In attempting to reach the genuine psychological reason for the popularity of detective stories, it is necessary to rid ourselves of many mere phrases. It is not true, for example, that the populace prefer bad literature to good, and accept detective stories because they are bad literature. The mere absence of artistic subtlety does not make a book popular. Bradshaw's Railway Guide contains few gleams of psychological comedy, yet it is not read aloud uproariously on winter
evenings. If detective stories are read with more exuberance than railway guides, it is certainly because they are more artistic. Many good books have fortunately been popular; many bad books, still more fortunately, have been unpopular. A good detective story would probably be even more popular than a bad one. The trouble in this matter is that many people do not realize that there is such a thing as a good
detective story; it is to them like speaking of a good devil. To write a story about a burglary is, in their eyes, a sort of spiritual manner of committing it. To persons of somewhat weak sensibility this is natural enough; it must be confessed that many detective stories are as full of sensational crime as one of Shakespeare's plays.
No doubt Presto Shang will be able to provide the actual provenance. In any case, the basic idea is that there are four kinds of books: Good good books, bad good books, good bad books, and bad bad books. The only kinds worth writing (and reading) are good good books and good bad books. The distinction falls along the high art/low art faultline that my father used to talk about: "good" books are literary fiction, "bad" books are everything else. Examples of good good books are easy to come by, of course, and bad good books are numerous and quickly forgotten, though not quite as numerous or quickly forgotten as bad bad books. Good bad books are the great guilty pleasure (the best kind, as we all know): Chandler and Wodehouse and other such brilliant "entertainments," as Graham Greene used to call them. I may, at some point, consider writing a literary novel (I've got a few literary short stories under way, God help me), but at the moment I can think of no higher (or guiltier, or more pleasurable) calling than to become a writer of good bad books. Suits me right down to the ground.

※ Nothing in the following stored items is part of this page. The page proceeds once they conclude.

{"compound": "SrIrCoSi₂", "space_group": "I4̄m2, No. 119", "system": "(100) face, 4.0 Å film", "method": "optB88-vdW", "remark": "doubtful: it includes the strain energy of another functional's geometry", "surface energy per unit area [J/m²]": 1.8}
{"compound": "AuAlClBr₃", "system": "sulfur on the bromine site (site 2 of 3) in a sheet, 1 in 18", "method": "GGA-PBEsol", "remark": "doubtful", "ionization energy [eV]": 6.5}
{"compound": "Mo₄STe₇", "space_group": "P1, No. 1", "system": "neutral molybdenum vacancy (site 4 of 4), 24-atom cell, from the pure elements", "method": "N12", "remark": "doubtful: it includes the strain energy of another functional's geometry", "formation enthalpy [eV]": 3.6}
{"compound": "GaAl₄P₄As", "space_group": "Cm, No. 8", "system": "neutral phosphorus vacancy (site 1 of 4), 30-atom cell", "method": "GGA-PBEsol", "remark": "doubtful: the moment doesn't fit the electron count, so bands are partly filled on this k-mesh", "total spin magnetic moment of the cell [Bohr magnetons]": 0.765, "largest local magnetic moment (spin contribution) [Bohr magnetons]": 0.038}
{"compound": "Nb₅Mo₃", "space_group": "P4/mmm, No. 123", "system": "(110) face, 6.8 Å film", "method": "r²SCAN", "mean nearest-neighbour (NN) spacing [Å]": 2.715, "slab thickness d between the centres of the outermost atoms [Å]": 4.511, "closest atom–atom distance [Å]": 2.699}
{"compound": "Pb₃SnSe₂Te₂", "space_group": "Cm, No. 8", "system": "(010) face, 11.0 Å film", "method": "r²SCAN", "conduction band minimum below the vacuum level [eV]": 3.9}
{"compound": "Li₉Sb₂As", "space_group": "Immm, No. 71", "method": "GGA-PBEsol", "bulk elastic modulus [GPa]": 35}
{"compound": "NaLi₂LaBi₂", "space_group": "C2/m, No. 12", "system": "neutral bismuth vacancy, 24-atom cell", "method": "r2SCAN+rVV10", "total spin magnetic moment of the cell [Bohr magnetons]": 0.978, "largest local magnetic moment (spin contribution) [Bohr magnetons]": 0.102}
{"compound": "Li₃BrI₂", "space_group": "Imm2, No. 44", "system": "(100) face, 10.9 Å film", "method": "GGA-PBEsol", "ionization energy [eV]": 6.6}
{"compound": "Fe₅Pt₃Pd₂", "space_group": "P4/mmm, No. 123", "method": "HSE", "calculated band gap [eV]": 0.0}
{"compound": "NbNi8", "system": "(100) film, about 11 Å thick ({110} on the underlying cubic axes)", "method": "GGA-PBEsol", "lattice parameter along the a axis [Å]": 3.541, "b lattice parameter [Å]": 7.487, "mean nearest-neighbour (NN) spacing [Å]": 2.432, "vertical distance between the top and bottom atoms [Å]": 9.879}
{"compound": "MgCd2Te3", "space_group": "P21", "system": "neutral Cd vacancy (site 1 of 2), 24-atom cell, from the pure elements", "method": "LDA", "remark": "doubtful: it includes the strain energy of another functional's geometry", "formation enthalpy [eV]": 2.9}
{"compound": "NbMo2Pt", "space_group": "Ama2", "system": "(110) surface, 8.2 Å film", "method": "MACE-MPA-0 (machine-learned potential)", "surface energy per unit area [J/m²]": 2.4}
{"compound": "WMo₂SnS₈", "space_group": "P3m1, No. 156", "system": "neutral sulfur vacancy (site 3 of 8), 36-atom cell", "method": "GFN1-xTB (tight binding)", "remark": "doubtful: the cells may differ in a second way, such as a distortion that only some of them made, so their differences needn't come from the stated change", "DOS near EF (about ±0.4 eV) [states/eV per atom]": 0.025}
{"compound": "TaSe2H", "space_group": "R3m", "system": "sheet, 3 layers", "method": "r2SCAN+D3(BJ)", "remark": "doubtful", "ionization energy [eV]": 5.8}
{"compound": "Zr2Sn", "space_group": "I4/mcm", "system": "(101) surface, 4.4 Å film", "method": "v2-sregTM", "DOS near EF (about ±0.2 eV) [states/eV per atom]": 1.289}
{"compound": "Cu₃IrIn₈", "space_group": "Pm3̄m, No. 221", "method": "HSE", "enthalpy of formation [eV/atom]": -0.1}
{"compound": "Sn2Ge2Si3C", "space_group": "Pm", "method": "SG4", "DOS near EF (about ±0.4 eV) [states/eV per atom]": 0.136}
{"compound": "Hf3RuCu2", "space_group": "P4/mmm", "system": "(101) surface, 9.1 Å film", "method": "PET-OMAD-S (machine-learned potential)", "surface energy per unit area [J/m²]": 2.0}
{"compound": "La₂Sn₅", "space_group": "P2/m, No. 10", "method": "r²SCAN", "lattice parameter along the a axis [Å]": 4.634, "b lattice parameter [Å]": 4.718, "lattice constant c [Å]": 18.42}
{"compound": "LaGaAl", "space_group": "P6₃/mmc, No. 194", "system": "germanium on the aluminum site, 1 in 8", "method": "r²SCAN", "lattice parameter along the a axis [Å]": 4.339, "lattice constant c [Å]": 9.017, "average of the 3 shortest interatomic distances from the doping site [Å]": 2.538, "volume change per atom [%]": -0.870}
{"compound": "NaAuTe", "space_group": "P63/mmc", "system": "Pb substituting for Au, 1 in 8", "method": "r²SCAN", "calculated E_LUMO − E_HOMO [eV]": 0.000}
{"compound": "Ca2HfIr3", "space_group": "P63/mmc", "system": "(10-10) surface, 14.7 Å film", "method": "GGA-PBEsol", "remark": "doubtful", "DOS near EF (about ±0.2 eV) [states/eV per atom]": 0.682}
{"compound": "Cs3Ag3As2", "space_group": "R-3m", "method": "mTASK", "harmonic mean of the directional hole effective masses [m0]": 1.579}
{"compound": "ZnGa2GeO6", "space_group": "P-3m1", "system": "N substituting for O (next to 3 Ga), 1 in 24", "method": "PBE0", "calculated E_LUMO − E_HOMO [eV]": 1.730, "total spin magnetic moment of the cell [Bohr magnetons]": 1, "largest local magnetic moment (spin contribution) [Bohr magnetons]": 0.655}
{"compound": "BaAuCu", "space_group": "P6̄m2, No. 187", "system": "lithium on the gold site, 1 in 8", "method": "LDA", "remark": "doubtful: it includes the strain energy of another functional's geometry", "substitutional energy [eV]": 1.3}
{"compound": "FeCo₃Ni₂", "space_group": "P3m1, No. 156", "system": "(112̄0) face, 7.4 Å film", "method": "HSE", "magnetization M [Bohr magnetons per atom]": 1.8}
{"compound": "AuAg₃In", "space_group": "R3m, No. 160", "system": "(112̄0) face, 7.4 Å film", "method": "LDA", "DOS near EF (about ±0.2 eV) [states/eV per atom]": 0.281}
{"compound": "MnVSe₃", "space_group": "Pm, No. 6", "method": "r²SCAN", "largest local magnetic moment (spin contribution) [Bohr magnetons]": 3.798}
{"compound": "ZrTiNbN3", "space_group": "I4mm", "method": "r²SCAN", "DOS near EF (about ±0.2 eV) [states/eV per atom]": 0.398}
{"compound": "In₃S₄", "space_group": "I4₁/amd, No. 141", "system": "iron on the indium site (4-fold site), 1 in 12", "method": "r²SCAN", "substitutional energy [eV]": -0.3}
{"compound": "L13 Pt₃Cu", "system": "neutral copper antisite on the platinum site (next to 4 Cu and 8 Pt), 32-atom cell", "method": "r²SCAN", "DOS near EF (about ±0.4 eV) [states/eV per atom]": 0.869}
With B3LYP, we obtain for C14 NbMn2 a spin moment of Nb of 0.07 μB and a spin moment of Mn of 3.73 μB. Calculations on TiAu2 (I4/mmm, #139) with r2SCAN yield a spin moment of Ti of 0.66 μB. In experiments on BeAl2O4 (Pnma), the bulk modulus is 242 GPa (olivine, single crystal, 300 K, isothermal, K' fixed at 4, natural sample, high-pressure X-ray diffraction). Calculations on BeAl2O4 (Pnma) with BEEF-vdW yield a bulk modulus of 214 GPa. Experiment gives Nd2Zr2O7 (Fd-3m) a Debye temperature of 514 K (pyrochlore, powder, calorimetric, heat capacity). Calculations on Nd2Zr2O7 (Fd-3m) with optB86b-vdW yield a longitudinal speed of sound of 6.77 km/s, a transverse speed of sound of 3.77 km/s and a Debye temperature of 520 K. Experiment gives ErPt2 (Fd-3m) a volume of 18.11 Å³/atom (diffraction). Calculations on ErPt2 Laves phase with BLYP yield a volume of 19.7 Å³ per atom. Experimentally, SbF3 (Ama2) has a volume of 16.76 Å³/atom (diffraction). Calculations on SbF3 (Ama2, #40) with PET-OMat (a learned potential that was trained on PBE), at its own relaxed structure and not DFT's yield a volume of 17.6 Å³ per atom. With B3LYP, we obtain for CsNbB2O6 (Pmn21, #31) a formation energy of -2.78 eV per atom. With r²SCAN-L, we obtain for cubic CsPbCl3 (Pm-3m, #221) a calculated band gap of 2.44 eV. As measured, KF (Fm-3m) has a highest zone-centre phonon of 185.8 cm⁻¹. With HSE06+D3, we obtain for rock-salt KF (remark: without LO-TO splitting) a highest zone-center phonon frequency of 202 cm⁻¹. In experiments on KCl (Fm-3m), the volume is 31.08 Å³/atom (298 K, diffraction). Calculations on sylvite (KCl) with PBE0 yield a volume of 31.9 Å³ per atom. In experiments on BaZrO3 (Pm-3m), the shear modulus is 103 GPa (cubic perovskite), the Young's modulus is 240.5 GPa (polycrystal, 96% dense, 298 K) and the Poisson's ratio is 0.237 (polycrystal, 96% dense, 298 K). Calculations on cubic perovskite BaZrO3 with r²SCAN+D4 yield an isotropic shear modulus of 102 GPa, an isotropic Young's modulus of 253 GPa, an isotropic Poisson's ratio of 0.244, an elastic constant C11 of 324 GPa, an elastic constant C12 of 85.7 GPa and an elastic constant C13 of 85.7 GPa. In experiments on IrSe2 (Pnma), the volume is 19.35 Å³/atom (diffraction). With OFR2, we obtain for IrSe2 (Pnma, #62) a volume of 19.5 Å³ per atom. Calculations on LuAg2 (I4/mmm, #139) with rev-vdW-DF2 yield a volume of 20.1 Å³ per atom. With HSEsol, we obtain for CeB4 (P4/mbm, #127) a net magnetic moment of 0.19 μB per atom. Experimentally, ZrAl3 (I4/mmm) has a formation enthalpy of -206 kJ/mol (at 298 K, by solution calorimetry). Calculations on D023 ZrAl3 (I4/mmm, #139) with rVV10 yield a formation energy of -0.48 eV per atom. With vdW-DF-cx, we obtain for TeCl4 (C2/c) a lattice constant a of 17.089 Å, a lattice constant b of 10.636 Å, a lattice constant c of 15.232 Å and a cell angle β of 116.65 degrees. With r²SCAN-L, we obtain for Pd2ZrGa (Fm-3m, #225) a formation energy of -0.68 eV per atom. In the lab, InBr3 (C2/m) shows a volume of 30.33 Å³/atom (diffraction). With PET-OMATPES (a learned potential that was trained on r²SCAN), at its own relaxed structure and not DFT's, we obtain for InBr3 (C2/m, #12) a volume of 33.0 Å³ per atom. As measured, NiPS3 (C2/m) has a = 5.815, b = 10.087, c = 6.627 Å (monoclinic layered, powder XRD, on the paper's own axes). With rVV10, we obtain for NiPS3 (C2/m, #12) a lattice constant a of 5.873 Å, a lattice constant b of 10.175 Å, a lattice constant c of 6.594 Å and a cell angle β of 106.93 degrees. Measurements on CuFe2O4 (inverse spinel, Fd-3m) find a saturation moment per atom of 0.186 μB. Calculations on inverse spinel CuFe2O4 (Imma, #74) with HSE06+D3 (remark: D3 may have made this false) yield a net magnetic moment of 0.14 μB per atom. With r²SCANh, we obtain for K3B6O10Cl (R3m, #160) (on the r2SCAN structure) a calculated band gap of 6.86 eV. With r2SCAN, we obtain for perovskite GdMnO3 a spin moment of Mn of 3.28 μB. With revPBE, we obtain for Li2EuGeS4 (I-42m, #121) a formation energy of -1.18 eV per atom. In the lab, VNi3 (I4/mmm) shows a = 3.54, c = 7.22 Å (diffraction). Calculations on D022 VNi3 (I4/mmm, #139) with r²SCAN0 yield a lattice constant a of 3.493 Å and a lattice constant c of 7.155 Å. With r²SCAN+D4, we obtain for K3Mo10O30 (C2/m) a lattice constant a of 18.263 Å, a lattice constant b of 7.521 Å, a lattice constant c of 9.910 Å and a cell angle β of 118.12 degrees. With PBE, we obtain for galenobismutite (PbBi2S4) (remark: it relaxed far from the starting structure) an isotropic shear modulus of 15.8 GPa, an isotropic Young's modulus of 40.5 GPa, an isotropic Poisson's ratio of 0.286, an elastic constant C11 of 43.1 GPa, an elastic constant C12 of 15.2 GPa and an elastic constant C13 of 7.2 GPa. With PBEsol, we obtain for A15 V3Ga a volume of 13.2 Å³ per atom. With rev-vdW-DF2, we obtain for URu2Si2 (I4/mmm) (remark: in its own antiferromagnetic order) a net magnetic moment of 0.00 μB per atom. Calculations on SrIn2As2 (P63/mmc, #194) with r2SCAN yield a cohesive energy of 3.27 eV per atom. Experiment gives CsI (Pm-3m) a bulk modulus of 11.9 GPa (CsCl structure, from equation-of-state fit, high-pressure X-ray diffraction). With r²SCANh, we obtain for CsCl-type CsI (Pm-3m, #221) a bulk modulus of 12 GPa. With LDA, we obtain for NaCaB5O6(OH)6·5H2O (P-1) a bulk modulus of 58 GPa. In experiments on Li2WO4 (R-3), a = 14.376, c = 9.616 Å (powder X-ray diffraction). Calculations on Li2WO4-I with vdW-DF3-opt2 yield a lattice constant a of 14.362 Å and a lattice constant c of 9.587 Å.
Computed values

Task: estimate the LAK on r2SCAN geometries result for an In atom (bonded to 5 O; 3.93 Å from the defect) at interstitial H (charge +1; as a hydroxyl; nearest metals Ga at 2.5 Å, Zn at 2.5 Å, Zn at 2.7 Å, Ga at 2.8 Å and Ga at 3.0 Å) in amorphous-phase InGaZnO$_4$ (remark: such values missed their lab check, which had only other elements; a learned potential made the glass; includes a lasting rearrangement of the glass).
Answer: ¹¹⁵In quadrupolar coupling constant C_Q -190 MHz

Task: estimate the LAK on r2SCAN geometries result for an O atom (bonded to 1 In and 2 Ga at 1.82 to 2.16 Å) in amorphous 2:1:1 indium-gallium-zinc oxide (no defects, quench #7) (remark: such values missed their lab check; a learned potential made the glass).
Answer: NQCC C_Q for ¹⁷O 5.10 MHz

Task: estimate the ωB97X-D3(BJ) result for gaseous Ge(OMe)3⁻ (singlet, anion of: trimethoxogermanium).
Answer: net Hirshfeld charge on the Ge atom 0.13 e, minimum Hirshfeld charge of any OMe ligand -0.39 e and max q$_{Hirshfeld}$(OMe ligand) -0.37 e

Q: What does r²SCAN give for a regular Al-O bond near the interface of amorphous Al2O3 on amorphous InGa3Zn2O8 (0.1 Å into the amorphous InGa3Zn2O8 from interface 1, total charge 0, reaction: among the atoms of Al-O + H2, a step that breaks In-O and H-H and forms In-H, Zn-O and O-H) (remark: one path at one site in one model; a more direct path may be much lower; only H's modes are counted; not checked against measurements)?
A: The forward-barrier shift from zero-point motion with hydrogen is -0.101 eV, the zero-point vibrational energy (ZPVE) correction to the forward barrier height, deuterium case is -0.071 eV, the ΔZPE of the reverse barrier with hydrogen is -0.093 eV, the ΔZPE of the reverse barrier with deuterium is -0.066 eV, the zero-point energy correction to the reaction energy, with hydrogen is -0.008 eV and the ZPE correction to the reaction energy (D) is -0.006 eV.

Q: What does B3LYP-D4/C-PCM give for the second intermediate in the aqueous cleavage of the Si-O bond of SiF2-O in the ring SiF2O(SiH2O)3 (a cluster model of SiO2) by HF (3 further explicit waters, etchant at 1 mol/L, associative path; at this point: adduct)?
A: The length of the Si–O bond to the leaving group is 1.723 Å.

Q: What does ωB97M-V//ωB97X-D3(BJ) give for dissociative electron attachment to gas-phase AlCl(NCO) yielding Cl⁻ and Al(NCO) (remark: not checked against measurements)?
A: The thermochemical threshold at 0 K is -0.68 eV.

Q: What does r2SCAN+rVV10//rev-vdW-DF2 give for the surface reaction CHC(C)OH_ads → CHC(C)O_ads + H_ads on single-crystal Cu(111) (remark: the same calculation in rev-vdW-DF2 missed its lab check)?
A: The intrinsic activation energy of the surface step, from the adsorbed reactant is 1.80 eV.

Q: What does r2SCAN+rVV10 give for one N2 molecule in vitreous Ta$_2$O$_5$ (lowest-energy solute site in one amorphous cell, centred 2.61 Å from the nearest atom of the solute-free host, minimum solute–host separation r(N–O) = 2.59 Å) (remark: not checked against measurements; a learned potential made the glass)?
A: The incorporation energy E$_{inc}$ (free-gas reference, negative means bound) is -0.09 eV and the vibrational zero-point contribution to the solution energy E$_{sol}$ is 0.05 eV.

Q: What does GGA-PBEsol give for polar orthorhombic (Pca21) Hf$_{0.5}$Zr$_{0.5}$O$_2$ with Ba on 3.12% of the cation sites and compensating vacancies on 1.56% of the O sites (no applied stress, one quasirandom Zr$_{16}$Hf$_{15}$BaO$_{63}$ supercell, single-domain homogeneous reversal by way of the T phase (P4_2/nmc)) (remark: not checked against measurements)?
A: The polarisation switching barrier is 62.2 meV per formula unit, the energy of the switched state relative to the initial state, with the dopant sites unchanged is 45.4 meV per formula unit and the c-axis spontaneous polarization, half the polarization change on switching is 48.4 μC/cm2.

Task: estimate the PBEsol ΔSCF on r2SCAN geometries result for Ti on Hf's site next to a vacancy of O in monoclinic HfO2 in P21/c (charge +2, on the O site with 3 Hf at 2.04 to 2.14 Å, atom: O with 1 Ti at 1.90 Å and 2 Hf at 2.18 to 2.19 Å, 1.9 Å from the defect) (remark: such values missed their lab check).
Answer: O 1s XPS chemical shift vs. the equivalent site in the defect-free crystal 0.48 eV and O 1s XPS chemical shift vs. the mean of all oxygen sites in the defect-free crystal 0.24 eV

Q: What does r2SCAN-D4/SMD//B3LYP-D4 give for Si-Sn bond breaking by HF(aq) in SiGeSn modeled as a Si(OH)$_3$-SnH$_3$ cluster (3 additional explicit water molecules, 1 M etchant, associative mechanism) (remark: this method missed its lab check; the change with temperature is unreliable)?
A: The log10 of the reaction rate per bond in 1/s from the Eyring equation at 80 °C with 1 M etchant is 4.1.

Task: estimate the LAK on r2SCAN geometries result for an In atom (neighbours O at 2.10, 2.14, 2.15, 2.16 and 2.36 Å; nearest metal In at 3.23 Å; 3.93 Å from the defect) at an O vacancy holding one H (charge 0; as H on metal; the missing O was bonded to 2 In and 2 Zn; nearest metals In at 1.9 Å, In at 2.2 Å, Zn at 2.3 Å, Zn at 2.5 Å and In at 3.5 Å) in amorphous In-Ga-Zn oxide (In:Ga:Zn = 1:1:4) (remark: a learned potential made the glass; it may ionize in a larger cell; this form is never the stable one in HSE06).
Answer: s-projected atomic spin population (PAW sphere) 0.001 electrons, p-electron spin moment of the atom within its PAW sphere 0.000 electrons and d component of the site-projected spin magnetisation (PAW sphere) 0.000 electrons

Task: estimate the B2GP-PLYP-D3(BJ)//ωB97X-D3(BJ) result for dissociative electron ionisation of isolated Pt(CO) (products: Pt⁺, CO, 2 e⁻) (remark: not checked against measurements; includes a large, rough spin-orbit shift).
Answer: thermochemical threshold at 0 K 11.97 eV

Task: estimate the r²SCAN result for a C vacancy near the interface of SiO2 on 4H-SiC(11-20) (in 4H-SiC, 6.8 Å from interface 2, site coordinated by 4 Si) (remark: one site in one model; the same calculation in HSE06 missed its lab check).
Answer: E$_t$ − E$_v$ (+2/+1), 4H-SiC 1.14 eV, E$_t$ − E$_v$ (+1/0), 4H-SiC 1.34 eV and E$_t$ − E$_v$ (0/-2), 4H-SiC 2.35 eV

Task: estimate the PW6B95-D3(BJ)//ωB97X-D3(BJ) result for the gas-phase ligand exchange Si(CH3)3(N(CH3)2) + AlH3 → SiH(CH3)3 + AlH2(N(CH3)2) (remark: not checked against measurements).
Answer: ΔH of reaction at 298 K -45.9 kJ mol⁻¹

Task: estimate the GGA-PBEsol result for a La interstitial defect in sinoite (Si$_2$N$_2$O) (in the lowest-lying minimum on its diffusion path) (remark: not checked against measurements).
Answer: lowest eigenvalue of the elastic dipole tensor in charge state +3, with the Fermi level at the VBM (positive for lattice expansion) -3.0 eV, intermediate principal component of the defect elastic dipole in charge state +3, Fermi energy at the valence-band maximum, positive for a defect that expands the host 1.3 eV and P$_{max}$(q = +3, E$_F$ = E$_{VBM}$), largest eigenvalue of the elastic dipole tensor (positive = expansion) 9.8 eV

One note of caution: if you're ever in a gathering of crime writers, actual or virtual, don't talk about mysteries as "bad books." The whole G. K. Chesterton thing won't cut a whole lot of ice in that company, most likely.
Slight update: it's worth noting that Orwell thought Uncle Tom's Cabin would "outlive" the work of both Virginia Woolf and George Moore. He was half right, anyway. His interest in the notion of the good bad book may also tell us something about his view of himself as a writer, and the place he imagined his own work held in the literary hierarchy.
Further update: And the fact that I'm thinking about this ought to tell you something about where I see myself in the pantheon. Which is to say, several blocks away, in a good bar with Elmore James on the jukebox.
2 comments:
Try as I might, I'm unable to improve on this version - that it's somewhere in Chesterton, and that I don't know where. It's possible that Orwell remembered Chesterton as having explicitly said those three words in sequence, when in fact Chesterton set up the context for the inevitable remembered phrasing without ever phrasing it himself - like Bogart's "Play it again, Sam."
In other words, I'm offering my second favorite answer: "Beats me."
Beats me, too. I Googled the tar out of it, and read a number of Chesterton's little critical essays (a pleasure--very funny guy), but couldn't find the money quote, if indeed it exists.